On the night of September 9, 1976 the 17,376 faithful at the Montreal Forum and millions of North American TV-viewers witnessed what many believe was one of the best hockey games ever played. The clash was between the world champions Czechoslovakia and the mighty Canadians loaded with their best pros.
The hero of that night turned out to be pudgy 34-year old refrigeration repair man from Bratislava named Vladimir Dzurilla. He stopped all 29 shots that night and unthinkably shut out Canada in a 1-0 win.
Millions of Canadians were asking themselves "Who the heck is that?"
Dzurilla was unknown to North American hockey fans, but in Europe he was a highly regarded and well respected veteran goalie. He in fact had made his debut on the Czechoslovakian national team 16 years earlier in 1960 and had accomplished a lot on the international level. In the world championship tournaments he had won two gold medals, three silver and four bronze medals. He had also won two Olympic silver medals and one bronze. In 1965 he was chosen as the best goalie of the world championships and he was an All-Star in 1965 and 1969.
Despite his impressive resume, even he couldn't imagine shutting out the strong Canadian team. Both Dzurilla and Canadian netminder Rogie Vachon were brilliant in the game. After the game Ken Dryden, a great goalie in his own right, just shook his head.
"I've never seen goaltending like that" he said admiringly.
Much like Soviet goalkeeper Vladislav Tretiak 4 years earlier, Dzurilla quickly captured the hearts of the Forum crowd and a lot of people in front of their TV sets. After the game Dzurilla was given an ovation from the knowledgeable Forum crowd.
Vladimir Dzurilla was born on August 2,1942 in Bratislava, Slovakia. As a kid his mother tried to encourage him to do do something with music but Vladimir preferred to go to soccer and hockey games with his father.
When he was 13 years old Dzurilla visited the best local club in Bratislava, Slovan Bratislava for a tryout as a hockey goalie. They didn't even give him a chance and said "No thanks." So Dzurilla and a friend decided to try out for a smaller club named Kovosmalt Petrzalka. There he was given a tryout and the coach who was a former goalie immediately saw the raw talent in Dzurilla.
Dzurilla played the 1956-57 season for the Kovosmalt team and soon Slovan Bratislava, the club that had rejected him wanted him badly. Dzurilla went on to play for Slovan Bratislava between 1957-73. He then played for Zetor Brno between 1973-78.

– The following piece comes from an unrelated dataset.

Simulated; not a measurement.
{"formula": "Cr2Ti3Sb(PO4)6", "space_group": "P1", "property": "relaxed structure and formation energy", "method": {"name": "r²SCAN+U (U = 1 eV on Cr and 1.4 eV on Ti)", "program": "dft", "known_error": "On oxides and halides with a U in our tests, it missed measured formation enthalpies by 0.03 eV per atom and volumes by 1% on average. Its competing phases and elements may have used any of our builds. Put on one zero, their energies agreed within 0.13 meV per atom in nine of ten, but about one magnetic run in fifty ended in another state."}, "notes": ["A learned potential took the relaxation's first steps, and DFT finished it. No distortion of lower symmetry was looked for, except any that an order of spins or orbitals brings, so the crystal may be unstable against one.", "The values with spin–orbit coupling rest on a further run, with no atom moved and the spins started along c. All the others leave it out.", "The hull is built from a list of measured and predicted phases of these elements, in the same method. Most of those were relaxed by a learned potential and then loosely by DFT, which in a few left the potential's cell as it was.", "The energies of the metals with a U, and of O₂, F₂ and Cl₂, each have a shift that is fitted to measured formation enthalpies.", "A label such as Cr1 counts that element's sites, in the structure's order.", "The formation energy is relative to Cr's fitted energy, Ti's fitted energy, rhombohedral Sb, black P (measured enthalpies usually start from red P or else from white P, which lies higher) and O₂'s fitted energy.", "In our tests on oxides, the gap in r²SCAN with a U missed measured ones by 0.5 eV on average, and was about as often too wide as too narrow.", "r²SCAN+U can choose the wrong magnetic order, or give one to a crystal that really has none.", "With a U, an order of the d orbitals can distort a crystal far more than it really does."], "caution": "Some of these results are doubtful; see the notes after them.", "structure": {"cell": {"a": 8.557, "b": 8.567, "c": 8.599, "alpha": 119.54, "beta": 92.53, "gamma": 116.59}, "sites": [["Cr", "1a", 0, 0, 0], ["Cr", "1a", 0.4804, 0.9609, 0.4875], ["Ti", "1a", 0.1166, 0.2663, 0.847], ["Ti", "1a", 0.3369, 0.6689, 0.6378], ["Ti", "1a", 0.6298, 0.2652, 0.3547], ["Sb", "1a", 0.842, 0.6681, 0.1214], ["P", "1a", 0.0058, 0.7504, 0.5657], ["P", "1a", 0.253, 0.7764, 0.0301], ["P", "1a", 0.4514, 0.497, 0.2413], ["P", "1a", 0.5044, 0.4373, 0.7219], ["P", "1a", 0.7126, 0.1592, 0.9435], ["P", "1a", 0.9499, 0.1873, 0.4413], ["O", "1a", 0.0138, 0.9372, 0.7422], ["O", "1a", 0.1, 0.4161, 0.5151], ["O", "1a", 0.1316, 0.8533, 0.0055], ["O", "1a", 0.1455, 0.5568, 0.9946], ["O", "1a", 0.2009, 0.787, 0.6067], ["O", "1a", 0.2672, 0.3261, 0.0781], ["O", "1a", 0.3525, 0.3333, 0.7838], ["O", "1a", 0.3582, 0.7601, 0.8862], ["O", "1a", 0.4022, 0.9411, 0.2343], ["O", "1a", 0.4159, 0.6582, 0.403], ["O", "1a", 0.4526, 0.5234, 0.6218], ["O", "1a", 0.5092, 0.3827, 0.301], ["O", "1a", 0.5336, 0.2612, 0.5684], ["O", "1a", 0.564, 0.9644, 0.7451], ["O", "1a", 0.6058, 0.6286, 0.1946], ["O", "1a", 0.6616, 0.1613, 0.1132], ["O", "1a", 0.6889, 0.6245, 0.8819], ["O", "1a", 0.7236, 0.3438, 0.9482], ["O", "1a", 0.7551, 0.1537, 0.4155], ["O", "1a", 0.8499, 0.5378, 0.5283], ["O", "1a", 0.8952, 0.1661, 0.9552], ["O", "1a", 0.9533, 0.0413, 0.2469], ["O", "1a", 0.9648, 0.7452, 0.391], ["O", "1a", 0.9759, 0.139, 0.5849]], "relaxed_in": "r²SCAN+U (U = 1 eV on Cr and 1.4 eV on Ti)", "before_relaxation": {"source": "a calculated one from the Alexandria database", "space_group": "R3", "cell": {"a": 8.739, "c": 21.633}, "sites": [["Cr", "3a", 0, 0, 0], ["Cr", "3a", 0, 0, 0.4958], ["Ti", "3a", 0, 0, 0.1443], ["Ti", "3a", 0, 0, 0.3513], ["Ti", "3a", 0, 0, 0.8527], ["Sb", "3a", 0, 0, 0.6438], ["P", "9b", 0.0328, 0.3632, 0.4167], ["P", "9b", 0.0517, 0.6782, 0.9121], ["O", "9b", 0.0117, 0.1828, 0.086], ["O", "9b", 0.0187, 0.8371, 0.9172], ["O", "9b", 0.0196, 0.2299, 0.6881], ["O", "9b", 0.0315, 0.1843, 0.4192], ["O", "9b", 0.1436, 0.6714, 0.9729], ["O", "9b", 0.1487, 0.4774, 0.4714], ["O", "9b", 0.1616, 0.705, 0.2327], ["O", "9b", 0.177, 0.7102, 0.8577]]}}, "values": {"formation_energy_eV_per_atom": -2.544, "energy_above_hull_meV_per_atom": 91, "band_gap_eV": 0.93, "gap_is_direct": false, "least_direct_gap_eV": 0.95, "density_g_per_cm3": 3.38, "volume_Å3_per_atom": 12.81, "magnetic_order": "ferrimagnetic", "kind_of_order_is_decided_in_this_method": false, "net_moment_μB_per_formula_unit": 7.0, "formation_energy_with_spin_orbit_eV_per_atom": -2.543, "band_gap_with_spin_orbit_eV": 0.92, "dimensions_of_bonding": 3, "is_polar": true, "nearest_neighbours_Å": {"P–O": 1.5, "Ti–O": 1.84, "Cr–O": 2.03, "Sb–O": 2.06}, "neighbours": {"Cr1": "6 O (5 at 2.03 to 2.40 and 1 at 2.71 Å)", "Cr2": "6 O at 2.09 to 2.74 Å", "Ti1": "6 O at 1.97 to 2.18 Å [TiO₆ octahedron, uneven bonds, angles 73 to 103°]", "Ti2": "6 O at 1.84 to 2.13 Å [TiO₆ octahedron, uneven bonds, angles 73 to 102°]", "Ti3": "6 O at 1.90 to 2.17 Å [TiO₆ octahedron, uneven bonds, angles 72 to 106°]", "Sb": "6 O (4 at 2.06 to 2.16, 1 at 2.46 and 1 at 2.81 Å) [1 more O at 3.21 Å]", "P1, P2, P3, P4, P5 and P6": "4 O at 1.50 to 1.58 Å", "O1, O9, O10, O13 and O21": "1 P at 1.53 to 1.58 Å, 1 Cr at 2.03 to 2.15 Å and 1 Ti at 2.06 to 2.18 Å", "O2, O4, O7, O8, O11, O12, O16, O20 and O24": "1 P at 1.50 to 1.55 Å and 1 Ti at 1.84 to 2.04 Å (P–O–Ti 142 to 166°)", "O3": "1 P at 1.51 Å, 1 Cr at 2.04 Å (P–O–Cr 172°) and 1 Sb at 2.81 Å", "O5 and O19": "1 P at 1.54 Å, 1 Ti at 1.92 to 1.93 Å (P–O–Ti 137 to 144°) and 1 Cr at 2.51 to 2.74 Å", "O6 and O14": "1 P at 1.52 to 1.55 Å, 1 Ti at 2.01 to 2.04 Å and 1 Cr at 2.28 to 2.40 Å", "O15, O18 and O23": "1 P at 1.50 to 1.53 Å and 1 Sb at 2.06 to 2.14 Å (P–O–Sb 143 to 166°)", "O17": "1 P at 1.52 Å, 1 Sb at 2.16 Å (P–O–Sb 132°) and 1 Cr at 2.71 Å", "O22": "1 P at 1.53 Å, 1 Cr at 2.06 Å (P–O–Cr 148°) and 1 Sb at 2.46 Å"}, "shortest_distances_of_other_pairs_Å": {"Cr–Ti": 3.0, "Cr–Sb": 3.26}, "lowest_mixture_of_other_formulas": [{"formula": "Ti2O(PO4)2", "space_group": "C2/m", "share_of_atoms": 0.361, "formation_energy_eV_per_atom": -2.893, "structure_is_by_analogy": true}, {"formula": "CrPO4", "space_group": "Imma", "share_of_atoms": 0.333, "formation_energy_eV_per_atom": -2.47, "structure_is_from": "the Materials Project"}, {"formula": "TiP2O7", "space_group": "P2_1/c", "share_of_atoms": 0.278, "formation_energy_eV_per_atom": -2.761, "structure_is_by_analogy": true}, {"formula": "Sb", "share_of_atoms": 0.028}], "energy_above_that_mixture_meV_per_atom": 91}, "notes_on_the_results": {"notes": ["The crystal's relaxation moved far from the starting structure.", "The crystal's relaxation began in space group R3 with 36 atoms in the primitive cell, and didn't keep that symmetry.", "Through its 6 O, Cr1 shares faces with 1 Ti and 1 Sb, and corners with 6 P. Through its 6 O, Cr2 shares faces with 2 Ti, and corners with 6 P. Through its 6 O, each Ti shares a face with 1 Cr, and corners with 6 P. Through its 6 O, Sb shares a face with 1 Cr, and corners with 6 P. Through its 4 O, each P shares corners with 2 Cr, 3 Ti and 1 Sb.", "No other structure of this formula was found to lie lower.", "The magnetic order is undecided, since the lowest states are too close to rank with confidence.", "Occupations of the d shells' natural orbitals, out of 1 for each spin, with U = 1 eV on Cr and 1.4 eV on Ti: Cr2, majority 0.99 × 2, 0.98, 0.96, 0.19 and minority 0.13, 0.06, 0.03 × 2, 0.02; Cr1, majority 0.99, 0.98 × 2, 0.96, 0.19 and minority 0.14, 0.07, 0.05, 0.04, 0.03; Ti2, 0.28, 0.26, 0.18, 0.17, 0.16 in both spins; Ti1, majority 0.97, 0.21, 0.18, 0.11, 0.09 and minority 0.20, 0.17, 0.10, 0.09, 0.06. Other sites are left out.", "The electrons with a U may settle in several states, and this is the lowest that a search found in this cell. The orbitals with a U have less symmetry than the starting structure, and the atoms were free to follow.", "The band gap is indirect, from the zone-boundary point k = (0, 0, 0.5) to the zone-boundary point k = (0, 0.5, 0). Both edges of the gap belong to the majority spin. The least direct gap within one spin lies at the zone-boundary point k = (0, 0, 0.5). Here k is in the reciprocal axes of the conventional cell."]}, "run_times": {"relaxation_and_ground_state": ["The learned potential PET-OMat, first guess at the structure, which DFT may not use (36 atoms): 12 s on 4 vCPUs (AMD EPYC).", "r²SCAN+U single point, 4 runs (36 atoms, 3×3×3 k-mesh, spin-polarised): 77 s to 14 min each on 16 vCPUs (AMD EPYC), summing to 32 min.", "r²SCAN+U search for the lowest filling of the orbitals, 3 runs (36 atoms, spin-polarised, light settings): from 84 s (8 k-points) to 37 min (9 k-points) on 4 vCPUs (AMD EPYC), summing to 46 min.", "r²SCAN+U single point, 47 runs (spin-polarised): from 26 s (36 atoms, 3×3×3 k-mesh, light settings) to 5.2 min (72 atoms, 72 k-points) on 16 vCPUs (AMD EPYC), summing to 82 min.", "r²SCAN+U relaxation, 5 runs (spin-polarised): from 2.9 min (72 atoms, 24 k-points, 8 steps) to 12 min (36 atoms, 98 k-points, 16 steps) on 16 vCPUs (AMD EPYC), summing to 31 min.", "r²SCAN+U single point with band energies, 3 runs (36 atoms, spin-polarised): from 60 s (3×3×3 k-mesh, bands at 18 k-points) to 4.9 min (144 k-points, bands at 180 k-points) on 16 vCPUs, summing to 9.3 min.", "r²SCAN+U+SOC single point with band energies (36 atoms, 3×3×3 k-mesh, bands at 18 k-points): 1.8 min on 16 vCPUs (AMD EPYC).", "Together these used 45 vCPU-hours."]}}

Dzurilla, or 'Maco' as he was nicknamed by his teammates still holds the Czech league record for goalies with 571 games played during a 19 year period. He also represented Czechoslovakia 139 games. Only Jiri Holecek has played more games as a goalie for Czechoslovakia (164).

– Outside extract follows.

that were found", "doesn't stay by the paths that were found", "doesn't stay by the paths that were found"], "HSE06-D3(BJ)": ["doesn't stay by the paths that were found", "doesn't stay by the paths that were found", "doesn't stay by the paths that were found"], "ωB97M-V": ["doesn't stay by the paths that were found", "doesn't stay by the paths that were found", "doesn't stay by the paths that were found"]}}, "log10_of_the_precursor's_uptake_on_Mo(110)_over_that_on_Si₃N₄": {"without the inhibitor": {"r²SCAN+rVV10": [0.0, 0.1, 0.5], "rev-vdW-DF2": [0.0, 0.5, "0.4 to 1.4"], "optB88-vdW": [0.0, 0.0, 0.4], "spread": [0.0, 0.5, 1.0]}, "with a full layer wherever the inhibitor stays": {"r²SCAN+rVV10": [0.0, 0.1, 0.5], "rev-vdW-DF2": [0.0, 0.5, "0.3 to 1.4"], "optB88-vdW": [0.0, 0.0, 0.4], "spread": [0.0, 0.5, 1.0]}, "with one molecule missing from each such layer": {"r²SCAN+rVV10": [0.0, 0.1, 0.5], "rev-vdW-DF2": [0.0, 0.5, "0.4 to 1.4"], "optB88-vdW": [0.0, 0.0, 0.4], "spread": [0.0, 0.5, 1.0]}}, "at_400_C": {"the inhibitor": "By r²SCAN+rVV10, on Mo(110) the inhibitor forms a layer whose survival isn't yet known, and on Si₃N₄ it doesn't stay by the paths that were found. On Mo(110) the layer's decomposition by heat is still being calculated, so the uptakes take the layer as given, though it may well not last. On Mo(110) no rate is given for the layer's loss by H₂. The film's own surface is like Mo(110), so in this model further doses of the inhibitor would fare on the film as they do there.", "without the inhibitor": "By r²SCAN+rVV10, on Mo(110) the precursor binds by 6.8 eV and stays, and is assumed to be taken up at every collision, which is an upper limit, as any barrier on its way in is left out. On Si₃N₄ the precursor is taken up by reacting (N–H* + MoCl₅ → N–MoCl₄* + HCl), at about 10^4 s⁻¹. On Si₃N₄ that uptake is an empty site's, but most sites hold the whole molecule, and so react at about 10^2 s⁻¹. Its calculated uptake is within tenfold on the two by all 3 methods. It's over 1 s⁻¹ on both by all 3 methods.", "with a full layer wherever the inhibitor stays": "By r²SCAN+rVV10, on Mo(110) the precursor binds by 2.6 eV and stays, and is assumed to be taken up at every collision, which is an upper limit, as any barrier on its way in is left out. On Mo(110) it has no bond, and is held only as an ion (-0.9 e), so that binding probably weakens as more arrive, and no hybrid checked it. On Si₃N₄ the precursor is taken up by reacting (N–H* + MoCl₅ → N–MoCl₄* + HCl), at about 10^4 s⁻¹. On Si₃N₄ that uptake is an empty site's, but most sites hold the whole molecule, and so react at about 10^2 s⁻¹. Its calculated uptake is within tenfold on the two by all 3 methods. It's over 1 s⁻¹ on both by all 3 methods.", "with one molecule missing from each such layer": "By r²SCAN+rVV10, on Mo(110) the precursor binds by 5.6 eV and stays, and is assumed to be taken up at every collision, which is an upper limit, as any barrier on its way in is left out. On Mo(110) the inhibitors move aside by up to 2.3 Å, with no barrier calculated for that, so the layer may block more than this. On Si₃N₄ the precursor is taken up by reacting (N–H* + MoCl₅ → N–MoCl₄* + HCl), at about 10^4 s⁻¹. On Si₃N₄ that uptake is an empty site's, but most sites hold the whole molecule, and so react at about 10^2 s⁻¹. Its calculated uptake is within tenfold on the two by all 3 methods. It's over 1 s⁻¹ on both by all 3 methods."}}, "run_times": {"about": "Measured hours of all the calculations that this pair draws on, most of which other records share. A card is a GPU.", "programs": ["dft", "dft", "PET-MAD-S 1.6.0", "simple-dftd3 1.7"], "r²SCAN+rVV10": {"core_hours": 848.2}, "rev-vdW-DF2": {"core_hours": 85.8}, "optB88-vdW": {"core_hours": 86.42}, "HSE06-D3(BJ)": {"core_hours": 0.82, "card_hours": 0.12}, "ωB97M-V": {"core_hours": 2.33, "card_hours": 0.1}, "searches, and other runs": {"core_hours": 347.73, "card_hours": 0.2}}}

Dzurilla closed out his playing career in Germany where he played for Augsburger EV 1978-79 and SC Riessersee 1979-82.
Dzurilla never played for a North American team, although he was drafted by Edmonton Oilers of the WHA.
It surely wasn't a coincidence, because his older brother Ted had emigrated to Edmonton in 1969. Montreal's GM Sam Pollock was so impressed by Dzurilla's performance in the 1976 Canada Cup that he put him on Montreal's negotiation list although he was 34. Pollock said that Dzurilla showed him enough in that one game to warrant putting his name on the list. Dzurilla however never got permission to play in North America.

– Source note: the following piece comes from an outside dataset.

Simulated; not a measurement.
{"formula": "Sn2TeSe3", "space_group": "Pm", "property": "surface energy and band edges", "of": {"face": "(2 0 -1)", "terminations": ["Se, with Sn at 0.92 Å and Se at 1.45 Å beneath it as cut", "Se, with Sn at 0.90 Å and Te at 1.21 Å beneath it as cut"]}, "method": {"name": "r²SCAN+rVV10 on a slab, with HSE06 for the band edges that are marked so", "program": "dft", "known_error": "In our tests on ten faces, ionisation energies were on average 0.4 eV off in HSE06 and 0.8 in r²SCAN, and up to 1.1 and 1.7 too low (MgO), and seven faces' affinities 0.3 and 0.4 eV off on average, and up to 0.9 and 1.2; the surface energy is untested."}, "notes": ["Layers, chains or molecules can stay where the learned potential left them, with forces under the limit, so the outer atoms' moves are unsure.", "The cut isn't flat, but goes round some atoms.", "The cut breaks 1.7 Sn–Se (2.75 Å) and 1.7 Sn–Te (2.89 Å) bonds per nm², for the two new faces together.", "The slab's two sides differ, so its energy and stress are their means, and any pair of numbers is in the order of the terminations.", "The slab is bare and stoichiometric. A learned potential (PET-OMat) chose its cut and starting positions, from which r²SCAN+rVV10 relaxed it, with its middle held. A reconstruction may have been missed.", "The values leave out spin–orbit coupling."], "caution": "The crystal's structure or ground state is in some doubt; see the notes after the results.", "structure": {"cell": {"a": 6.366, "b": 3.909, "c": 6.744, "beta": 90.17}, "sites": [["Sn", "1a", 0, 0, 0], ["Sn", "1b", 0.0086, 0.5, 0.5063], ["Te", "1a", 0.7233, 0, 0.3393], ["Se", "1a", 0.2522, 0, 0.6741], ["Se", "1b", 0.2475, 0.5, 0.1677], ["Se", "1b", 0.7596, 0.5, 0.832]], "relaxed_in": "r²SCAN+rVV10", "starting_structure": "a calculated one from the Open Quantum Materials Database", "slab": {"atoms": 42, "thickness_A": 20.2, "surface_cell": {"a": 3.91, "b": 14.9, "gamma": 90.0}}}, "values": {"mean_surface_energy_J_per_m2": 0.27, "ionisation_energy_eV": [5.67, 5.37], "electron_affinity_eV": [5.56, 5.27], "ionisation_energy_hse06_eV": [5.88, 5.5], "electron_affinity_hse06_eV": [5.49, 5.1], "mean_tensile_surface_stress_averaged_over_directions_N_per_m": 0.3, "outer_atoms_move_out_from_slab_middle_A": [{"Se": -0.24}, {"Se": -0.12}]}, "ground_state": {"method": "r²SCAN+rVV10", "program": "dft", "energy_above_hull_meV_per_atom": 31, "magnetic_order": "none"}, "notes_on_the_results": {"notes": ["Another cut of this face gives 0.43 J/m², as the mean of its two sides.", "The remaining notes are on the crystal's structure and ground state.", "In r²SCAN+rVV10, a gap as narrow as this crystal's is often half the real one, or less."]}, "run_times": {"this_property": ["The learned potential PET-OMat, first guess at the structure, which DFT may not use (6 atoms): 13 s on 4 vCPUs (AMD EPYC).", "The learned potential PET-OMat, screening and relaxations of candidate slabs, 2 runs (at most 128 atoms): 1.9 min (1 face) and 2.2 min (13 faces) on 16 vCPUs.", "r²SCAN+rVV10 single point, 12 runs: from 16 s (6 atoms, 1,288 k-points) to 3.1 min (42 atoms, 56 k-points, cell with vacuum) on 16 vCPUs, summing to 15 min.", "r²SCAN+rVV10 single point, 2 runs (6 atoms): 30 s (240 k-points) and 33 s (192 k-points) on 4 vCPUs (Intel Xeon).", "r²SCAN+rVV10 relaxation in a fixed cell, 6 runs (cell with vacuum): from 41 s (30 atoms, 12 k-points, 7 steps) to 6.6 min (42 atoms, 30 k-points, 17 steps) on 16 vCPUs, summing to 14 min.", "r²SCAN+rVV10 single point with band energies, 2 runs (42 atoms, 56 k-points, bands at 21 k-points, cell with vacuum): 1.9 to 2.1 min each on 16 vCPUs (AMD EPYC).", "r²SCAN+rVV10 single point with band energies, 2 runs (6 atoms, bands at 1 k-point): 15 s (105 k-points) and 19 s (128 k-points) on 4 vCPUs (Intel Xeon).", "HSE06 single point with band energies (6 atoms, 105 k-points, bands at 5 k-points): 21 s on 16 vCPUs (AMD EPYC).", "HSE06 single point with band energies, 2 runs (6 atoms, 105 k-points): 41 s (bands at 13 k-points) and 44 s (bands at 14 k-points) on 16 vCPUs (AMD EPYC).", "HSE06 single point, 2 runs (30 atoms, 12 k-points, cell with vacuum): 2.9 to 4.0 min each on 16 vCPUs (AMD EPYC).", "Together these used 12 vCPU-hours.", "These runs were for 3 cuts of its faces together."]}}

Dzurilla was a master at cutting off the angles for opposing shooters. He had a good basic stance and lightning fast reflexes for a man his size. His weakness was that he had a habit of wandering out of the net when he was expecting a shot from outside. Canada's assistant coach Don Cherry noticed that and before the finals told his players about Dzurilla's eagerness to go far out. Eventually Darryl Sittler scored the overtime goal on one of Dzurilla's excursions out of his net.
After his playing career was over he became a trainer in Czechoslovakia, Switzerland and Germany. He was also IIHF's (International Ice Hockey Federation) official goalie instructor for young goalies in 1995. His last hockey game came in Stockholm in May of 1995 when the Swedish oldtimers played against the World oldtimer All-Stars. The ever popular Dzurilla, with the trademark smile on his face, won the player of the game award.
Unfortunately he suffered a fatal heart attack at his home in Düsseldorf, Germany on July 25,1995, only days before his 53rd birthday.
He was a legendary goalie in Europe and is without a doubt Slovakia's greatest goalie of all time. He had a hockey career that spanned over four decades, but he never had a better game than the night he shut out Team Canada.